Paul wrote in his book that there are three main scenarios of religious issues in America’s history. The first was a conflict over land between Americans and Native Americans, with the American’s excuse for taking over the land being that they viewed the Natives as lesser beings because of their religious beliefs. The second was the Civil War, where according to Paul Christian denominations excommunicated each other and used the bible to justify slavery. And the third, Paul wrote, were the “Mormon Wars”, where explicitly religious reasons were said to take contestation to contention.
Explaining why the offense against The Church of Jesus Christ of Latter-day Saints fell short, Paul said that looking for solutions to the lack of dialogue between religions is what ultimately kept the majority of Mormons from being converted.

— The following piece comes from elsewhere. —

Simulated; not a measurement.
{"formula": "BaMg3Sn2", "space_group": "C2/m", "property": "relaxed structure and formation energy", "method": {"name": "r²SCAN", "program": "dft", "known_error": "On alloys and other crystals with few anions or none in our tests, it missed measured formation enthalpies by 0.05 eV per atom and volumes by 1.5% on average. Its competing phases and elements may have used one too. Put on one zero, their energies agreed within 0.13 meV per atom in nine of ten, but about one magnetic run in fifty ended in another state."}, "notes": ["A learned potential took the relaxation's first steps, and DFT finished it. No distortion of lower symmetry was looked for, except any that an order of spins or orbitals brings, so the crystal may be unstable against one.", "The values with spin–orbit coupling rest on a further run, with no atom moved. All the others leave it out.", "The hull is built from a list of measured and predicted phases of these elements, in the same method. Most of those were relaxed by a learned potential and then loosely by DFT, which in a few left the potential's cell as it was.", "The states at the Fermi level are averaged over about 0.1 eV.", "A label such as Mg1 counts that element's sites, in the structure's order.", "The formation energy is relative to bcc Ba, hcp Mg and grey Sn.", "Our list of phases has no other structure of this formula, so none was compared.", "r²SCAN puts grey tin, the reference for Sn, about 0.1 eV per atom too far below white tin, the metal (against the real difference in Mehl et al., arXiv:2010.07168). So a metal's formation energy can be about 0.1 eV too high for each Sn atom, as our fit to measured intermetallics also finds, with a wide scatter. That changes its energy above the hull only where elemental Sn is a competing phase."], "structure": {"cell": {"a": 18.301, "b": 4.721, "c": 8.862, "beta": 115.18}, "sites": [["Ba", "4i", 0.1451, 0, 0.0613], ["Mg", "4i", 0.0449, 0, 0.382], ["Mg", "4i", 0.3179, 0, 0.5521], ["Mg", "4i", 0.4099, 0, 0.3398], ["Sn", "4i", 0.198, 0, 0.6875], ["Sn", "4i", 0.4846, 0, 0.8217]], "relaxed_in": "r²SCAN", "before_relaxation": {"source": "a calculated one from the Alexandria database", "space_group": "C2/m", "cell": {"a": 18.407, "b": 4.759, "c": 8.852, "beta": 115.36}, "sites": [["Ba", "4i", 0.1452, 0, 0.0616], ["Mg", "4i", 0.0451, 0, 0.3837], ["Mg", "4i", 0.3168, 0, 0.551], ["Mg", "4i", 0.4092, 0, 0.3382], ["Sn", "4i", 0.1983, 0, 0.6912], ["Sn", "4i", 0.4841, 0, 0.8216]]}}, "values": {"formation_energy_eV_per_atom": -0.468, "energy_above_hull_meV_per_atom": 16, "cohesive_energy_eV_per_atom": 2.75, "band_gap_eV": 0.0, "states_at_fermi_level_per_eV_per_atom": 0.24, "unenhanced_sommerfeld_coefficient_mJ_per_K2_per_mol_of_atoms": 0.56, "density_g_per_cm3": 4.29, "volume_Å3_per_atom": 28.87, "magnetic_order": "none", "formation_energy_with_spin_orbit_eV_per_atom": -0.47, "band_gap_with_spin_orbit_eV": 0.0, "states_at_fermi_level_with_spin_orbit_per_eV_per_atom": 0.24, "dimensions_of_bonding": 3, "is_polar": false, "nearest_neighbours_Å": {"Mg–Sn": 2.85, "Ba–Sn": 3.65}, "neighbours": {"Ba": "7 Sn at 3.65 to 3.83 Å and 6 Mg at 3.97 to 4.02 Å", "Mg1": "3 Sn (2 at 2.88 and 1 at 2.95 Å), 7 Mg at 3.16 to 3.32 Å and 2 Ba at 3.98 and 3.99 Å", "Mg2": "4 Sn (1 at 2.91, 1 at 2.97 and 2 at 3.10 Å), 5 Mg (1 at 3.01, 2 at 3.26 and 2 at 3.31 Å) and 2 Ba at 3.97 Å", "Mg3": "3 Sn (1 at 2.85 and 2 at 3.02 Å), 6 Mg at 3.01 to 3.32 Å and 2 Ba at 4.02 Å [1 more Sn at 3.89 Å]", "Sn1": "6 Mg at 2.91 to 3.10 Å and 3 Ba (2 at 3.65 and 1 at 3.83 Å)", "Sn2": "4 Mg (1 at 2.85, 2 at 2.88 and 1 at 2.97 Å), 1 Sn at 2.96 Å and 4 Ba (2 at 3.66 and 2 at 3.79 Å)"}, "lowest_mixture_of_other_formulas": [{"formula": "Ba2Mg12Sn7", "space_group": "P-3", "share_of_atoms": 0.7, "formation_energy_eV_per_atom": -0.392, "structure_is_from": "Alexandria"}, {"formula": "BaMgSn", "space_group": "P4/nmm", "share_of_atoms": 0.3, "formation_energy_eV_per_atom": -0.699}], "energy_above_that_mixture_meV_per_atom": 16}, "notes_on_the_results": {"notes": ["The relaxed crystal is itself among the listed phases, one from Alexandria.", "No moments survive from a start with parallel spins.", "It has no gap, as the valence and conduction bands overlap, by at least 0.38 eV.", "With spin–orbit coupling it has no gap, as the valence and conduction bands overlap by at least 0.38 eV. Without it there is none, as they overlap by at least 0.38 eV. The two overlaps come from different k-points, so a change in them needn't all be the coupling's."]}, "run_times": {"relaxation_and_ground_state": ["The learned potential PET-MAD, first guess at the structure, which DFT may not use (12 atoms): 19 s on 4 vCPUs (AMD EPYC).", "r²SCAN single point, 2 runs (12 atoms): 19 s (108 k-points, light settings) and 36 s (36 k-points, spin-polarised) on 4 vCPUs (AMD EPYC).", "r²SCAN single point, 2 runs (12 atoms): 15 s (108 k-points, spin-polarised, light settings) and 16 s (288 k-points) on 16 vCPUs (AMD EPYC).", "r²SCAN relaxation (12 atoms, 135 k-points, 5 steps): 17 s on 16 vCPUs (AMD EPYC).", "r²SCAN single point with band energies, 3 runs (12 atoms, 135 k-points): from 13 s (bands at 68 k-points) to 18 s (bands at 204 k-points) on 16 vCPUs (AMD EPYC), summing to 44 s.", "r²SCAN single point with density of states (12 atoms, 72 k-points, 576-point k-mesh for the density of states): 21 s on 16 vCPUs (AMD EPYC).", "r²SCAN+SOC single point with density of states (12 atoms, 72 k-points, 576-point k-mesh for the density of states): 52 s on 16 vCPUs (AMD EPYC).", "r²SCAN+SOC single point with band energies (12 atoms, 72 k-points, bands at 14 k-points): 20 s on 16 vCPUs (AMD EPYC).", "Together these used 54 vCPU-minutes."]}}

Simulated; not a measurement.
{"step": "RuCl4* + BH2* → RuCl3* + BH2Cl*", "face": "Ru(0001)", "about": "Part of a network of reactions for the thermal atomic layer deposition of Ru on itself. The slab was cut from the crystal at rev-vdW-DF2's lattice (a = 2.711, c = 4.276 Å), and is 6.4 Å thick, with its lowest 50% of atoms held. In rev-vdW-DF2's tests of this slab with Cl, CO and an adatom, a finer k-mesh than the energies' moved an energy of adsorption by up to 0.01 eV (0.5%), a wider cell (where the site was the same) by 0.01 eV (0.6%), and more held layers by 0.07 eV (3.3%), where the percentages are of those energies' mean size.", "method": "Plane-wave PAW DFT in our DFT code. rev-vdW-DF2 made the structures and vibrations, from starts that learned potentials proposed, and r²SCAN+rVV10, optB88-vdW and RPBE are single points on those structures. optB88-vdW is close kin to rev-vdW-DF2, so their agreement shows little, and RPBE has no dispersion, so it binds large fragments too weakly. A star marks what is adsorbed. Each fragment is alone in its cell on a clean face, where a film that grows is crowded and rough. Energies are electronic, with no zero-point energy unless they say so. The slab is Ru64, with its lowest 32 atoms held, in a cell of 1.02 nm² by 22.5 Å, with a dipole correction. Its k-mesh is 2×2 shifted for structures and 3×3 shifted for energies, which are extrapolated from a Gaussian smearing of 0.2 eV. Each energy had a search for lower electronic states. rev-vdW-DF2's also tested for a magnet, and the other methods have spin only where it found one. Reactants and products are each at their lowest found, and apart, from runs that aren't among those timed here. For a metal complex that any cycle doses, a whole silane, H2, O2, O3 and N2O, that is only among the forms in which it lands from the gas. Atoms count as bonded within 1.22 times the sum of their covalent radii plus 0.1 Å, and hollows of different stacking aren't told apart.", "search": "The learned potential PET-MAD began 18 scans and 40 guesses with the bonds half made, and refined the lowest, which it also tried at 24 other places. Another learned potential climbed from 32 copies of the lowest tops. DFT tried 2 of the lowest paths, and a lower one may exist. Moves between sites and conformers are taken to be faster than the step. One calculator jumped between all these structures, which is the likely cause of any warning on its trajectory's energy.", "known_errors": ["Against 15 barriers of small molecules on Ru, Rh, Ir and NiAl, derived from measurements (three are those of functionals that match molecular beams, one of them RPBE), the mean absolute error was 0.41 eV (46% of the mean size) in rev-vdW-DF2, 0.50 (55%) in r²SCAN+rVV10, 0.35 (39%) in optB88-vdW and 0.16 (18%) in RPBE. On average rev-vdW-DF2 put the 7 from the gas 0.56 eV (77%) too low, the 5 splittings on the surface 0.29 eV (31%) too low and the 3 recombinations 0.28 eV (22%) too high. In rev-vdW-DF2, 29 differences between them of over 0.2 eV (0.87 on average) were 58% off, and 86% had the right sign. So rev-vdW-DF2 missed our pass mark (0.2 eV and 25%, with differences under 50% off and 85% right in sign). RPBE met it. Trends between faces are barely tested. No measured case had a halogen, a precursor or a large ligand, or was on Mo or a silicide.", "In all 26 whole reactions that were checked against tabulated enthalpies (of metal halides, carbonyls and RuO₄), all four methods put the way from the gaseous precursor to the film too far uphill, by a mean 1.6 to 1.9 eV a molecule (47% to 57% of the mean size). Their spread doesn't show this error, and how it's shared among the steps is unknown.", "A random 162 steps were searched again on PET-MAD alone, about three times as hard and from another seed. In rev-vdW-DF2 its top was over 0.1 eV lower (about 14% of a typical barrier) in 24, and that much higher in 11. Only 10 of the lower ones were converged saddles that lead to the products, and those were at most 0.5 eV lower.", "As a test of the program alone, VASP made r²SCAN+rVV10 single points on the same structures for 83 steps of smaller fragments without spin. Its barriers differed from our DFT code's by a mean 0.003 eV (0.5% of their mean size), and by at most 0.01."], "outcome": "The top is a saddle that was converged on DFT's forces, with a negative curvature along its mode. DFT relaxations from its two sides gave the structures before and after it.", "top_above_the_reactants_eV": {"rev-vdW-DF2": 0.56, "r²SCAN+rVV10": 0.51, "optB88-vdW": 0.59, "RPBE": 0.61, "range": "0.10 eV, 18% of their mean size (0.08 eV without RPBE)"}, "reaction_energy_eV": {"rev-vdW-DF2": 0.39, "r²SCAN+rVV10": 0.56, "optB88-vdW": 0.39, "RPBE": 0.18, "range": "0.38 eV, 100% of their mean size (0.17 eV without RPBE)", "signs": "agree"}, "rates": {"about": "By transition-state theory, at kT/h over the highest in free energy of the top and the two sides, with no tunnelling, diffusion or count of equivalent paths. Where two fragments meet, a constant is per site, and is to be multiplied by both coverages. The adsorbate's atoms vibrate harmonically on a rigid slab, with imaginary modes and those under 50 cm⁻¹ raised to that, which understates the entropy of what is loosely bound.", "°C": [200, 300, 400], "forward": {"rev-vdW-DF2_zero_point_change_to_the_top_eV": -0.02, "rev-vdW-DF2_prefactor_over_the_top_at_300_°C_per_s": "1.9e+13", "log10_rate_constant_per_s": {"rev-vdW-DF2": [7.5, 8.5, 9.3], "r²SCAN+rVV10": [7.9, 9.0, 9.6], "optB88-vdW": [7.2, 8.3, 9.0], "RPBE": [7.0, 8.1, 8.9], "range": [0.9, 0.9, 0.7], "range_without_RPBE": [0.7, 0.7, 0.6]}}, "backward": {"rev-vdW-DF2_zero_point_change_to_the_top_eV": -0.03, "rev-vdW-DF2_prefactor_over_the_top_at_300_°C_per_s": "1.7e+12", "log10_rate_constant_per_s": {"rev-vdW-DF2": [10.7, 11.0, 11.2], "r²SCAN+rVV10": [13.0, 13.0, 12.9], "optB88-vdW": [10.4, 10.8, 11.0], "RPBE": [8.0, 8.8, 9.3], "range": [5.0, 4.2, 3.6], "range_without_RPBE": [2.6, 2.2, 1.9]}}}, "in_rev-vdW-DF2": {"apart": {"RuCl4*": "Ru to 3 Ru; Cl to 1 Ru (×2); Cl to 2 Ru (×2)", "BH2*": "B to 3 Ru; H to 1 Ru (×2)", "RuCl3*": "Ru to 3 Ru; Cl to 1 Ru (×2); Cl to 2 Ru", "BH2Cl*": "B to 3 Ru; H to 1 Ru (×2); Cl to 1 Ru"}, "along_the_path": {"before": {"eV_against_the_top_on_the_structures_mesh": -0.24, "parting_Ru1–Cl4_Å": 2.37, "forming_Cl4–B6_Å": 2.97, "bonded": "Ru to 3 Ru; Cl to 1 Ru (×2); Cl to 2 Ru (×2); B to 3 Ru; H to 1 Ru (×2)"}, "top": {"eV_against_the_top_on_the_structures_mesh": 0.0, "parting_Ru1–Cl4_Å": 2.54, "forming_Cl4–B6_Å": 2.3, "bonded": "Ru to 3 Ru; Cl to 2 Ru; Cl to 3 Ru; Cl to 1 Ru (×2); B to 3 Ru; H to 1 Ru (×2)"}, "after": {"eV_against_the_top_on_the_structures_mesh": -0.84, "parting_Ru1–Cl4_Å": 3.94, "forming_Cl4–B6_Å": 1.85, "bonded": "Ru to 4 Ru; Cl to 1 Ru (×3); Cl to 3 Ru; B to 3 Ru; H to 1 Ru (×2)"}}, "at_the_top": {"bonds_to_the_slab_Å": {"Ru1–Ru(s)": [2.52, 2.63, 2.67], "Cl2–Ru(s)": [2.51, 2.59], "Cl3–Ru(s)": [2.46, 2.46, 2.47], "Cl4–Ru(s)": [2.49], "Cl5–Ru(s)": [2.5], "B6–Ru(s)": [2.09, 2.11, 2.18], "H7–Ru(s)": [1.83], "H8–Ru(s)": [1.92]}, "own_bonds_Å": {"Ru1–Cl2": 2.43, "Ru1–Cl4": 2.54, "Ru1–Cl5": 2.38, "Cl4–B6": 2.3, "B6–H7": 1.32, "B6–H8": 1.29}, "bader_charge_e": -1.37, "bader_charges_e": {"Ru1": 0.44, "Cl2": -0.45, "Cl3": -0.43, "Cl4": -0.44, "Cl5": -0.46, "B6": 0.8, "H7": -0.39, "H8": -0.44}, "work_function_eV": {"clean": 5.3, "with_it": 4.9}, "d_band_centre_of_the_bonded_atoms_when_clean_eV": -1.46, "moment_of_the_cell_μB": 0.79, "largest_move_of_a_slab_atom_Å": 0.12, "wavenumbers_cm-1": "92i 39 63 79 100 123 133 140 157 169 184 189 220 233 250 305 401 447 603 715 833 1167 1802 1962", "structure_Å": "Ru1 0.00 0.00 2.10; Cl2 1.47 -1.94 2.15; Cl3 2.97 1.51 1.93; Cl4 -2.04 -1.46 2.54; Cl5 -0.59 2.30 2.28; B6 -3.92 -0.77 1.42; H7 -3.86 0.49 1.82; H8 -4.89 -1.45 1.93; Ru(s) 1.55 0.69 0.10; Ru(s) 0.21 -1.63 -0.01; Ru(s) -1.11 0.67 -0.06; Ru(s) 2.91 -1.69 0.02; Ru(s) 4.27 0.72 -0.01; Ru(s) 2.94 3.07 0.01; Ru(s) -2.46 -1.70 0.10; Ru(s) 0.18 3.06 0.02; Ru(s) -5.25 -1.70 0.07; Ru(s) -3.85 0.78 0.02"}}, "notes": ["Past the top further bonds part, to give RuCl2* + BH2Cl* + Cl*, so the path doesn't end at the equation's products, and any backward rate follows only from detailed balance.", "In r²SCAN+rVV10 the top lies below the reactants or the products, so the barrier is only the rise to the higher of those."], "run_times": ["a search for a fragment's poses with the learned potential PET-MAD (69 atoms): 851 s on 16 vCPUs (AMD EPYC).", "a search for a step's saddles with the learned potential PET-MAD (72 atoms): 2,007 s on 16 vCPUs (AMD EPYC).", "rev-vdW-DF2 search for a saddle and its ends in our DFT code, with the learned potential PET-MAD choosing the steps, 2 runs (72 atoms): 1,456 to 1,511 s each on 16 vCPUs (AMD EPYC, Intel Xeon).", "rev-vdW-DF2 relaxation of a slab in our DFT code (64 atoms): 29 s on 16 vCPUs (AMD EPYC).", "rev-vdW-DF2 single point on a slab in our DFT code, with a search for lower electronic states, 3 runs (64 to 72 atoms): 16 to 310 s each on 16 vCPUs (AMD EPYC).", "r²SCAN+rVV10 single point on a slab in our DFT code, with a search for lower electronic states, 2 runs (64 to 72 atoms): 130 to 621 s each on 16 vCPUs (AMD EPYC).", "optB88-vdW single point on a slab in our DFT code, with a search for lower electronic states, 2 runs (64 to 72 atoms): 32 to 209 s each on 16 vCPUs (AMD EPYC).", "RPBE single point on a slab in our DFT code, with a search for lower electronic states, 2 runs (64 to 72 atoms): 24 to 230 s each on 16 vCPUs (AMD EPYC).", "searches for saddles and their ends with a learned potential, and not DFT (72 atoms): 12 s on one shared H100.", "rev-vdW-DF2 force constants of an adsorbate by finite differences in our DFT code, 2 runs (72 atoms): 729 to 1,840 s each on 16 vCPUs (AMD EPYC, Intel Xeon)."]}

“I study missiology from the point of view of politics. So, I think it’s important for all of us to think about this question of how to adequately persuade someone,” Paul said. “ Missionaries who came to Utah found that they could not get a Mormon to listen to them unless the Mormon was convinced that he had a shot at them too.”
Paul added that he thinks the best approach to missionary work should be less one-sided preaching and more mutual understanding of religions and cultures.
“The future of missionary work is mutual missionary work. Imagine a Catholic and a Jew on TV, who both know greatly about each other’s religion,” Paul said. “Engaging with each other at that level, in a way that is so deeply respectful, it can happen and it needs to happen.”
Layton Bethea, a junior exercise science major, is the co-president of the Interfaith Student Council. Bethea said that the process of bringing Paul to UVU was months in the making.
“One of our advisors, Blair Van Dyke, is really good friends with Randall. So he suggested we bring him in because of his unique interfaith work,” Bethea said. “Most times when you think of the word interfaith, you think ‘leave your religion at the door,’ but Randall provides a unique view of strengthening relationships with trust rather than simply agreeance.”
Junior literary studies major, Logan Jones is also a member of the Interfaith Student Council. Jones said that he sees the merit in Paul’s approach to religious diplomacy.
“I think that we can’t go into these dialogues expecting anybody to change their deepest beliefs,” Jones said. “Just expecting a mutual interest and a mutual belief between them is what his speech truly illustrated.”
Paul’s historical study of the mismanagement of religiously-influenced conflicts in America provides practical insight for today’s world where many political and social conflicts are heavily influenced by religion. With society being so troubled by religious conflicts between uncompromising opposites, that desire of mutually exclusive religious and political ends is a necessity in society today.